**Source passage**
All of this doesn't require magic hardware (unless you want to go really fast). This is how SLI and Crossfire work. Since AMD and NVIDIA designed their hardware and software, they can add hardware acceleration magic (things like synchronizing the two boards' scanout, directly transferring scanout data through the sli or crossfire cable, or making groups of boards look like one). Unfortunately for Lucid, I doubt that AMD or NVIDIA gave them any secret sauce so Lucid cannot leverage the hardware acceleration.

Their ASIC is just a PCIe switch with an endpoint device for software security.
whatthehey - Saturday, August 23, 2008 - link
I'm glad you're so incredibly knowledgeable that you can say what something does and how it works without ever seeing it or working on the project. Obviously nVidia and ATI don't want to give away their secrets, just like Lucid isn't going to give away theirs. Will this work? We don't know for sure yet. Is it better than SLI and Crossfire? We don't know that either. What I do know for certain is that there are plenty of games that are GPU limited that still don't get better than 30 to 50% scaling with current SLI/Crossfire. More than that, I know that most games don't come anywhere near even 50% scaling when going from dual GPUs to quad GPUs.

I think the whole point of this chip is to do the compositing and splitting up of rendering tasks "really fast". I also think that the current ATI and nVidia solutions are less than ideal, given we need custom profiles for every game in order to see any benefit. What I'm most worried about is that the Lucid chip will just transfer the need for custom profiles from nVidia and ATI over to Lucid - a completely unproven company at this point.

**Problem description**
List the three kinds of hardware acceleration magic that the comment thread on Lucid's chip gives in parentheses after "they can add hardware acceleration magic".

**Dataset content**
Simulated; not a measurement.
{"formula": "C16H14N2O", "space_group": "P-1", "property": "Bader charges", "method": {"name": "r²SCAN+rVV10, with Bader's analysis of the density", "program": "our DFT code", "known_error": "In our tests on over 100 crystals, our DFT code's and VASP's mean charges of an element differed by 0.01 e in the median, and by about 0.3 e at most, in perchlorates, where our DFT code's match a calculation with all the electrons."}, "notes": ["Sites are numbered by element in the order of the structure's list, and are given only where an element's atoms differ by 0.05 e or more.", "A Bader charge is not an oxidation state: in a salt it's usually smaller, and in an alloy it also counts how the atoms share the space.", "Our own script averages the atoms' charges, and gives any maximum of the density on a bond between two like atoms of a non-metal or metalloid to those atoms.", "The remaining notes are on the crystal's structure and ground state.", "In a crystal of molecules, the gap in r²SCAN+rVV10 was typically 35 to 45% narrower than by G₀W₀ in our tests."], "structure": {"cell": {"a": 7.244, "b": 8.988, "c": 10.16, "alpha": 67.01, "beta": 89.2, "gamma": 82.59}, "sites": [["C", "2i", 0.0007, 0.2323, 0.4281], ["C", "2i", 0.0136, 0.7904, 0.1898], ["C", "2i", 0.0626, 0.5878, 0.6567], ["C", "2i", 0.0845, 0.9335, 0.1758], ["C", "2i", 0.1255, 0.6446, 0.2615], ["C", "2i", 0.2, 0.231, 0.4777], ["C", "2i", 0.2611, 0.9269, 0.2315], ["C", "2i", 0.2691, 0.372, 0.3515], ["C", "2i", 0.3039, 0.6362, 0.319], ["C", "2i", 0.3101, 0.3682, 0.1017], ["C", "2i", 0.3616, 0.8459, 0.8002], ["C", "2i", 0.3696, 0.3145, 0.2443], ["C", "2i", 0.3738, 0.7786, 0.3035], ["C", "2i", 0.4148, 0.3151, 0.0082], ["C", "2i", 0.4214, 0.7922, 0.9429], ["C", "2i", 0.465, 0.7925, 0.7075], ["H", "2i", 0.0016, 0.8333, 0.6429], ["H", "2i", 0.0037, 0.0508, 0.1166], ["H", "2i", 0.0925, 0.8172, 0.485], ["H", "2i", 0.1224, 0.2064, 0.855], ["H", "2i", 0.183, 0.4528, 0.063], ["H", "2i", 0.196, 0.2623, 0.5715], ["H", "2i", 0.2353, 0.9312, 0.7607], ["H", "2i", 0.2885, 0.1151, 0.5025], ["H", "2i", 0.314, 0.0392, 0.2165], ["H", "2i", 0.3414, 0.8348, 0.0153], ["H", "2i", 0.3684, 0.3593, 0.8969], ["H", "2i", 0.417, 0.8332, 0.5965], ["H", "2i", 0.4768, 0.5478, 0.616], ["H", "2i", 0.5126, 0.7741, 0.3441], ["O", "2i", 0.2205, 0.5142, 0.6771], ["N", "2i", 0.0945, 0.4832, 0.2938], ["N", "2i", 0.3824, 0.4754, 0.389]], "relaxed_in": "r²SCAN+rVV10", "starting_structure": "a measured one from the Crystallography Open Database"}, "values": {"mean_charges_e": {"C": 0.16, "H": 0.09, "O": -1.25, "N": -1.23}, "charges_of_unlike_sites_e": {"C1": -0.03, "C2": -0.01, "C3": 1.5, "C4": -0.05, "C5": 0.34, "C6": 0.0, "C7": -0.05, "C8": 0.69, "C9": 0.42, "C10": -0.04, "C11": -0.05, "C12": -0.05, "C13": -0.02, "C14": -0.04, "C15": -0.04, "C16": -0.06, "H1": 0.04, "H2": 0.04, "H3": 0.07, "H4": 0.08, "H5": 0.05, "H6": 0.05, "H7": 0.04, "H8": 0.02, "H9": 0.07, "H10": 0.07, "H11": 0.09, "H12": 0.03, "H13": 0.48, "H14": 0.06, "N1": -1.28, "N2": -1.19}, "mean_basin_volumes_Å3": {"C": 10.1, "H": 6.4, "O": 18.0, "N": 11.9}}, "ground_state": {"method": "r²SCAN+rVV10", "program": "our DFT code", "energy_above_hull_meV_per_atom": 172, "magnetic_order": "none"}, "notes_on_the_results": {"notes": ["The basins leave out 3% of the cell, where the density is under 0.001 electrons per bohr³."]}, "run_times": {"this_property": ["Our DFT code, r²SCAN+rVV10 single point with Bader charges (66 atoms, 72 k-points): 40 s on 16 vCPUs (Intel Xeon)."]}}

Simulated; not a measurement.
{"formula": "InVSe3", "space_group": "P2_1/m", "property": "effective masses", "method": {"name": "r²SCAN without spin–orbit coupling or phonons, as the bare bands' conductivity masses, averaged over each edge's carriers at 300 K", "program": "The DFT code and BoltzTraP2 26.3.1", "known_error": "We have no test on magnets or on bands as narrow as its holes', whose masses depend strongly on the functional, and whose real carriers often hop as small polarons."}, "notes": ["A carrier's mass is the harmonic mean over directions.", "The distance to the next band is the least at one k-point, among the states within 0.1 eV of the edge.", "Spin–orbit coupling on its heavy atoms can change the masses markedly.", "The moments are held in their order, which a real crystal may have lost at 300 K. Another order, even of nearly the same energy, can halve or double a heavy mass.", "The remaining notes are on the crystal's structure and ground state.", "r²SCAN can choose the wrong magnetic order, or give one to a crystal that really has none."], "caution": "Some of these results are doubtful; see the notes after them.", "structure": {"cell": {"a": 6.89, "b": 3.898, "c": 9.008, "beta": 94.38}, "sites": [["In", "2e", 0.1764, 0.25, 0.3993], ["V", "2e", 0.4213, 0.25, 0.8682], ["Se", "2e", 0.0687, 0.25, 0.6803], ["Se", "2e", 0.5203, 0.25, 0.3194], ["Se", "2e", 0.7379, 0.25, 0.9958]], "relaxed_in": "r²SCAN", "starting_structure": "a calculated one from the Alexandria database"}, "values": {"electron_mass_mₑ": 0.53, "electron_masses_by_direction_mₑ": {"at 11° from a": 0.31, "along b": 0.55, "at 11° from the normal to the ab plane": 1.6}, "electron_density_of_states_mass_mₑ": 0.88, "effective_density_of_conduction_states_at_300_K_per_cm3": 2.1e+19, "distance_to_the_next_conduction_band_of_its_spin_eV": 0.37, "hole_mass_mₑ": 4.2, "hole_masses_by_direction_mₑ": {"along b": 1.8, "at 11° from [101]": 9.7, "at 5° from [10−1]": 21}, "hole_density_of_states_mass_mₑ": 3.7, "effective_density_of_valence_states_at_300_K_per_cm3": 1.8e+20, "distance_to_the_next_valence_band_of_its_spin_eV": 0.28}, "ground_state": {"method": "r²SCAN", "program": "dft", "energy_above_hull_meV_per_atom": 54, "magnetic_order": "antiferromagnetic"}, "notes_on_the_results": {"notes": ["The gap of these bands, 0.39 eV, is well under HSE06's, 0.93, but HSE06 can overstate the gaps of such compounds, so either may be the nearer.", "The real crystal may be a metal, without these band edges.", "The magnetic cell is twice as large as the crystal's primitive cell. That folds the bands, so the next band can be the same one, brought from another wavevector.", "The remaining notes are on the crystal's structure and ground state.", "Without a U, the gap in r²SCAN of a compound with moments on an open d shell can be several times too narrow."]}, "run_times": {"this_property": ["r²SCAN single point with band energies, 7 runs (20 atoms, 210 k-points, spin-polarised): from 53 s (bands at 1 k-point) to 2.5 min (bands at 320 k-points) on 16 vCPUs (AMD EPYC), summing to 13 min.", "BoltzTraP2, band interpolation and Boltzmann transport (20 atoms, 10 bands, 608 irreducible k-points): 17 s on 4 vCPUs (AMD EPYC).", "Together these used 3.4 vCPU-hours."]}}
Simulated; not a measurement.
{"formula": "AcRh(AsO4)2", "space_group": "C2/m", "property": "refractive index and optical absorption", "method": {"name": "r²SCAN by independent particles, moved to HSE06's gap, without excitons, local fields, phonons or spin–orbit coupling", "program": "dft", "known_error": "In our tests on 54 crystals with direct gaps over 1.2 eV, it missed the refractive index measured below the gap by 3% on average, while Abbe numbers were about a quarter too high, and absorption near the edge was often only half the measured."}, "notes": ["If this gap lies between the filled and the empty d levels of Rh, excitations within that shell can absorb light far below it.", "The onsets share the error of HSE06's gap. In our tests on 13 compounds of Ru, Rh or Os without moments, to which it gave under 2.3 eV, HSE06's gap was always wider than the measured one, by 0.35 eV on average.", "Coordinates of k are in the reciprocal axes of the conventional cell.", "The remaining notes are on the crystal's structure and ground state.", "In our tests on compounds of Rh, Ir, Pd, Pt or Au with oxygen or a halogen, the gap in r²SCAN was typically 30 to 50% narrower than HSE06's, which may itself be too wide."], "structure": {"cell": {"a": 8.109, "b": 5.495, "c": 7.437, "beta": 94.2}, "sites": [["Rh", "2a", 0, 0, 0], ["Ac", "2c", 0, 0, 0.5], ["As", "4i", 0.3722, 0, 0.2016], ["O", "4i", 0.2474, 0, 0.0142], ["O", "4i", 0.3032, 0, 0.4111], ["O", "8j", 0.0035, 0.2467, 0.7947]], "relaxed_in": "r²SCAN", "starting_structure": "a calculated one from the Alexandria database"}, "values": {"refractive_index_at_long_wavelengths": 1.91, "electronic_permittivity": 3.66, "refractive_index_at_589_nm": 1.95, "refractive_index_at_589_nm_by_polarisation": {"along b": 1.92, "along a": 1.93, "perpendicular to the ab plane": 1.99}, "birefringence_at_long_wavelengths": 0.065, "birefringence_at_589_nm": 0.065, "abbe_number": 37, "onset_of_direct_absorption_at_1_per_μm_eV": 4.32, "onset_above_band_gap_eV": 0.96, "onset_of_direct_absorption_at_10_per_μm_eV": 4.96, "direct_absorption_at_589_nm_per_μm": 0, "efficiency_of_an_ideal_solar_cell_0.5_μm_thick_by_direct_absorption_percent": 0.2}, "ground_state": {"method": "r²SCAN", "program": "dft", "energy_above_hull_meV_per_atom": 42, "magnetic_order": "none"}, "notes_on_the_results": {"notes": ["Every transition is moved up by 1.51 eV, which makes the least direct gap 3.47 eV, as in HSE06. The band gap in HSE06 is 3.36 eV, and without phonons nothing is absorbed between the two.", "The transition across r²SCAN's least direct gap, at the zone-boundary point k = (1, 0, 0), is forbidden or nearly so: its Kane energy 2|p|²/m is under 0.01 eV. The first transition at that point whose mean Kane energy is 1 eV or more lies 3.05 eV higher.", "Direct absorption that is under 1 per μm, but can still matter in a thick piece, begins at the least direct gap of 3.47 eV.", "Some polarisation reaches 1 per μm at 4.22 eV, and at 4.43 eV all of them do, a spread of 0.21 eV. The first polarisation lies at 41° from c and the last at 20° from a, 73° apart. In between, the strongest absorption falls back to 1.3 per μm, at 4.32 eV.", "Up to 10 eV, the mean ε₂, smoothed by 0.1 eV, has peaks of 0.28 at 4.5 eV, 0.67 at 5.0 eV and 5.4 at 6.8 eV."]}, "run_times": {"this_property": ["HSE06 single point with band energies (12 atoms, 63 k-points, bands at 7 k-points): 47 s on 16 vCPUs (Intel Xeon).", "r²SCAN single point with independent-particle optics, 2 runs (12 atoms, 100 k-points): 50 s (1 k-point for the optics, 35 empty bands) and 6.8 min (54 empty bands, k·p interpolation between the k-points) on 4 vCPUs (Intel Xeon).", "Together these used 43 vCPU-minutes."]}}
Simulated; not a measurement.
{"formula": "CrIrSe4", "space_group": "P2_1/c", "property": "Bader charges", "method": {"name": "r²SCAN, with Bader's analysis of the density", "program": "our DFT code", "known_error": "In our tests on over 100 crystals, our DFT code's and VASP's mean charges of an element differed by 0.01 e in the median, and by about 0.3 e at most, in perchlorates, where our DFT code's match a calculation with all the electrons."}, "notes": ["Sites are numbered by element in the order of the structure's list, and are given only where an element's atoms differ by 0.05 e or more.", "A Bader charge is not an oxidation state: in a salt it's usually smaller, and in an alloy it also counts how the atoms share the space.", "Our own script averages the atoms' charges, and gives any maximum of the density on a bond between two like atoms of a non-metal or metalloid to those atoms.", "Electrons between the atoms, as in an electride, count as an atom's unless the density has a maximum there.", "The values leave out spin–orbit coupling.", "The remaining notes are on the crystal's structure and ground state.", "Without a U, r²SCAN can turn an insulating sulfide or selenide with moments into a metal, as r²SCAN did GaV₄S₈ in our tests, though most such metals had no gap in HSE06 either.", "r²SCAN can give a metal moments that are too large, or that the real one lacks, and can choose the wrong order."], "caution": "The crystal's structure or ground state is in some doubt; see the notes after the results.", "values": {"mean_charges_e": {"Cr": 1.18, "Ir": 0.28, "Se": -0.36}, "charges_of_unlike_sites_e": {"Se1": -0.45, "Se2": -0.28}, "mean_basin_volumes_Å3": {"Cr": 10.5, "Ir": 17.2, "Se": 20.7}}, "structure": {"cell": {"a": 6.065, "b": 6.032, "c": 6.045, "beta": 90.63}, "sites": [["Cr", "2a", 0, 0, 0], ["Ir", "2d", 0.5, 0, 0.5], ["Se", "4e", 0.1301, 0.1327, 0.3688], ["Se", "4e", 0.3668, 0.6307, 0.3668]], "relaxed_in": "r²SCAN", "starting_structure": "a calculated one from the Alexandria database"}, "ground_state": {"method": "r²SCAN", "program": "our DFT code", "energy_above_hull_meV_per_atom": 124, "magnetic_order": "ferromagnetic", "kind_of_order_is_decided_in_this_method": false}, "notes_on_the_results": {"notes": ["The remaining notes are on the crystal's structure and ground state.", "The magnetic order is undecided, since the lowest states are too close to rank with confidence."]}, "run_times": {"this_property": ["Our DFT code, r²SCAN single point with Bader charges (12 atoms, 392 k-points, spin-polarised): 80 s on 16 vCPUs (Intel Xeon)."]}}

**Solution for this exercise**
- synchronizing the two boards' scanout
- directly transferring scanout data through the sli or crossfire cable
- making groups of boards look like one